I have the following pandas dataset containing information about flights
YEAR int64
MONTH int64
DAY int64
DAY_OF_WEEK int64
AIRLINE object
FLIGHT_NUMBER int64
TAIL_NUMBER object
DEPARTURE_TIME object
ARRIVAL_TIME object
ELAPSED_TIME float64
CANCELLED int64
dtype: object
and I want to calculate the time difference in minutes between DEPARTURE_TIME and ARRIVAL_TIME columns. The two columns have 'datetime.time' dtypes and when I try to subtract them using
(f.DEPARTURE_TIME-f.ARRIVAL_TIME)
I get the following error
TypeError: unsupported operand type(s) for -: 'datetime.time' and 'datetime.time'
How can I get the time difference in minutes between the two columns?
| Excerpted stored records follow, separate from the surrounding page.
Formula & Space group & System & Method & Result \\
\hline
YScCdAg & F-43m, No. 216 & - & vdW-DF3-opt1 & electronic density of states near the Fermi level (within about 0.2 eV) 1.010 states/eV per atom; Fermi velocity averaged over the Fermi surface 3.234 10⁵ m/s \\
3R-niobium diselenide & R3m, No. 160 & under uniaxial strain of -1.5% in the [11-20] direction & LDA & electronic density of states near the Fermi level (within about 0.2 eV) 0.861 states/eV per atom; Fermi velocity averaged over the Fermi surface 2.676 10⁵ m/s; energy relative to the unstrained structure 2.225 meV per atom; tension-positive uniaxial stress -2.197 GPa \\
Sr$_{2}$Au & Pnnm, No. 58 & ε$_{biax}$ = -1.2% in the (010) plane & LDA & electronic density of states near the Fermi level (within about 0.2 eV) 0.582 states/eV per atom \\
B11 TiAg & - & +3.6% [100]/[001] shear strain & HISS & electronic density of states near the Fermi level (within about 0.2 eV) 0.293 states/eV per atom; Fermi velocity averaged over the Fermi surface 4.417 10⁵ m/s; energy relative to the unstrained structure 4.318 meV per atom; shear stress σ$_{s}$ 2.183 GPa \\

Simulation summary

- hexagonal Ir3Ca5O12 (space group P-62m), Bi-for-Ir substitution, 1 in 6: r²SCAN+SOC (remark: doubtful: it includes the strain energy of another functional's geometry) energy of substitution 0.2 eV
- PdCrP(10-10) (space group P-62m), 21.9 Å film: r2SCAN electron work function 4.4 eV
- BiSrAs(001) (space group Cmcm), 6.5 Å film: HSE06 (remark: doubtful: it includes the strain energy of another functional's geometry) specific surface energy 0.6 J/m2
- VNiO4 (space group C2/c): BLYP maximum local spin moment 0.744 μ_B
- GaCuSrN(100) (space group P4/nmm), 15.0 Å film: rev-vdW-DF2 electron work function 3.0 eV
- SnCuCa (space group P31m), Ca_i^0 center, 27-atom cell: PBEsol DOS within ~0.4 eV of E_F 0.446 states/eV per atom
- Nb5Ta3As3P5 (space group Cm), V_Nb^0 center (next to 4 As and 2 P), 32-atom cell, from the pure elements: N12 (remark: doubtful: it includes the strain energy of another functional's geometry) formation enthalpy 4.6 eV
- V4W3Mn (space group P4/mmm), (110) surface, 8.5 Å film: PBEsol specific surface energy 3.2 J/m2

DFT results

ordered WSe0.25Te1.75 (Cm), +0.8% uniaxial strain along [001] / r²SCAN+rVV10 / lowest zone-centre optic mode frequency (negative when imaginary) 21.32 cm⁻¹
cubic magnesium peroxide, -1.5% biaxial strain in the (001) plane / DFT-HSE06 / lowest zone-centre optic mode frequency (negative when imaginary) 223.7 cm⁻¹
VGaF6 (R-3), +2.25% biaxial strain in the (0001) plane, other dimensions held / DFT (LDA) (remark: doubtful: it relaxed to a cell whose proportions differ from the given one's by over 8%) / lowest zone-centre optic mode frequency (negative when imaginary) 154.5 cm⁻¹
ordered AuBr1.5Cl0.5 (Pm) / r²SCAN+D3(BJ) / lowest zone-centre optic mode frequency (negative when imaginary) 16.81 cm⁻¹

DFT results

At the PBEsol level, RhCo3 in P-6m2 shows a DOS within ~0.4 eV of EF of 1.144 states/eV per atom and a maximum spin magnetic moment on a single atom of 1.616 Bohr magnetons.
At the SevenNet-0 (machine-learned potential) level, Sr2PbTiO6 in #87 (remark: without LO-TO splitting) shows a highest phonon wavenumber at q = 0 (without LO–TO splitting) of 698 cm^-1.
According to PBEsol, BiAlAsSb in #160 has a DOS within ~0.2 eV of EF of 0.515 states/eV per atom and an avg. Fermi velocity vF of 9.684 10⁵ m/s.
According to PBEsol, YGaAlN3 in #44 has a V/N of 11 A^3/atom.
According to HSE06@PBE, Ga2Al2SnO8 in C2/m has a calculated direct band gap of 4.840 eV.
At the PBEsol level, orthorhombic PtSi in #62 (+1% biaxial strain in the (001) plane) shows a first-shell Pt bond distance (max.) of 2.901 Å and a perpendicular strain ε⊥ along the (001) normal of -0.933 %.
According to vdW-DF2, KTiOSe in Pmm2 (remark: doubtful: it includes the strain energy of another functional's geometry) has a formation energy per atom of -1.9 eV/atom.
At the PBEsol level, ordered CaTe0.5Se0.5 in #99 (P4mm order with 50% unlike pairs) shows a calculated bandgap of 1.4 eV.
According to AM05, Fe3Co2Mn in P-3m1 (-1% biaxial strain in the (10-10) plane) has a DOS within ~0.2 eV of EF of 1.040 states/eV per atom, a spin polarization near EF of 28.02 % and a maximum spin magnetic moment on a single atom of 2.522 Bohr magnetons.
According to LDA, HgMnTe2 in P-3m1 (remark: doubtful: it relaxed to a cell whose proportions differ from the given one's by over 8%) has a lowest q = 0 optical phonon frequency ν_opt (minus sign if imaginary) of 25.94 cm^-1.
According to WC, Cu2GaAlO4 in #164 has a CBM effective mass of 0.52 mₑ.
At the PBEsol level, Ba2Na2CS in #187 shows a formation energy per atom of -0.1 eV/atom.
At the PET-OMat-S+D3(BJ) (machine-learned potential) level, wolframite-type MgWO4 (-0.8% biaxial strain in the (100) plane) shows a strain energy of 1.080 meV/atom and an average in-plane normal stress (+ tensile, − compressive) of -1.954 GPa.
According to HSE06, GeO in #129 has a calculated direct band gap of 2.717 eV.
According to PBE, LaAlO3 in #74 has a V/N of 11 A^3/atom. When LaAlO3 (Pm-3m) is measured, the volume is 11.08 Å³/atom (diffraction).
At the r2SCAN+rVV10 level, TaNbN2 in C2 (-0.5% biaxial strain in the (010) plane) shows a DOS within ~0.4 eV of EF of 0.113 states/eV per atom.
According to SevenNet-l3i5 (machine-learned potential), Rb3As5O9 in #157 has a formation energy per atom of -1.4 eV/atom.
According to PBE+D3(BJ), ZrSe2 in #164 (remark: without LO-TO splitting) has a highest phonon wavenumber at q = 0 (without LO–TO splitting) of 249 cm^-1.
At the LDA level, In2NAs in #25 shows a V/N of 21 A^3/atom.
According to PBEsol, Sr2AlTaO6 in #148 has a calculated direct band gap of 3.590 eV.
According to HSE06, SrMn2As2 in #164 (no spin) has a calculated bandgap of 0.0 eV.
According to HSE06@PBE, Mo2Se3Te in P3m1 (+0.5% uniaxial strain along [11-20]) has a calculated bandgap of 1.0 eV. Experiment gives Mo2Se3Te (alloy, P63/mmc) an optical gap of 1.42 eV (1 layer, photoluminescence peak).
At the LDA level, Rb2CdSe2O6 in #166 shows a lowest q = 0 optical phonon frequency ν_opt (minus sign if imaginary) of 47.57 cm^-1, an ε∞ (isotropic average) of 3.380, an isotropically averaged refractive index n(λ → ∞) of 1.839 and a ne − no of -0.184.
According to MACE-MPA-0 (machine-learned potential), HfTiC in R3m (remark: without LO-TO splitting) has a highest phonon wavenumber at q = 0 (without LO–TO splitting) of 466 cm^-1.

Calculated properties

## β-Si3N4(0001) (NH2: 6.0 nm⁻², NH: 6.0 nm⁻²), band of the antisymmetric N-H stretch of weakly hydrogen-bonded NH2 bonded to Hf and Si (one mode per cell) at the reacting site after the step N-HfCl3* + NH3 → N-HfCl2(NH2)* + HCl (earlier: HfCl4 binds at N-H and loses Cl as HCl), in-plane cell area of 1.5 nm²
DFT (PBEsol) results
remark: such values missed their lab check in r2SCAN+rVV10; the product may have lower forms
harmonic frequency: 3485 cm^-1

## Si(110) surface with all other sites capped by H, band of the Si-H stretch of SiH bonded to three Si (one mode per cell) at the reacting site before the step SiH3CH3(g) → SiH2CH3* + H* (at two bonded surface atoms (bare Si and bare Si)), in-plane cell area of 1.3 nm²
r2SCAN+rVV10 results
harmonic frequency: 2158 cm^-1
anharmonic vibrational frequency in the Morse approximation: 2078 cm^-1
ν̃_harm with H replaced by ²H: 1552 cm^-1

## Q³ α-cristobalite SiO2(101) surface (4.9 SiOH nm⁻²), band of the O-H stretch of OH bonded to Si (3 modes per cell) at the reacting site before the step O-H* + HfCl4 → O-HfCl3* + HCl, in-plane cell area of 1.6 nm²
DFT (PBEsol) results
remark: such values missed their lab check in r2SCAN+rVV10
intensity-weighted harmonic frequency ΣI_iω_i/ΣI_i: 3588 cm^-1

## baddeleyite-type hafnium oxide, Ca(Hf)-N(O), charge 0, at a 3-fold site of O, C1 symmetry, local vibrational mode: the only one, mainly a stretch of O-N
HSE06 at r2SCAN's lattice results
remark: its lab check passed, but had no case like this
harmonic vibrational frequency: 1100 cm^-1

## alpha-Al2O3 (space group R-3c), Si on Al's site next to interstitial H, charge -1, C3 symmetry, local vibrational mode: the highest of 2, mainly a stretch of Si-H
PBEsol at r2SCAN's lattice results
remark: rough, as the stretch pulls hard on its neighbours
harmonic vibrational frequency: 2681 cm^-1

## Ge(100)-(2×1), with one OH and one H on each dimer, and every OH on the same side of the row, band of the Ge-H stretch of GeH bonded to three Ge (3 modes per cell) at the reacting site before the step O-H* + HfCl4 → O-HfCl3* + HCl, 1.3 nm² cell
rev-vdW-DF2 results
intensity-weighted harmonic frequency ΣI_iω_i/ΣI_i: 1978 cm^-1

I want to use this difference to subtract from EPASED_TIME column in a later step so I want to be a float.
Edit:
The original data can be found here
The steps I followed to create the dataframe are:
import pandas as pd
# read dataset
flights = pd.read_csv('flights.csv',
dtype = {'DEPARTURE_TIME': object, 'ARRIVAL_TIME': object},
low_memory=False)
# keep only columns of interest
F = flights[['YEAR', 'MONTH', 'DAY',
'DAY_OF_WEEK', 'AIRLINE',
'FLIGHT_NUMBER', 'TAIL_NUMBER',
'DEPARTURE_TIME', 'ARRIVAL_TIME',
'ELAPSED_TIME', 'CANCELLED']]
# drop rows contain na
f = F.dropna()
# format columns to datetime
f['DEPARTURE_TIME'] = pd.to_datetime(f['DEPARTURE_TIME'],format='%H%M', errors='coerce').dt.time
f['ARRIVAL_TIME'] = pd.to_datetime(f['ARRIVAL_TIME'], format='%H%M', errors = 'coerce').dt.time
# calculate difference
(f.DEPARTURE_TIME-f.ARRIVAL_TIME)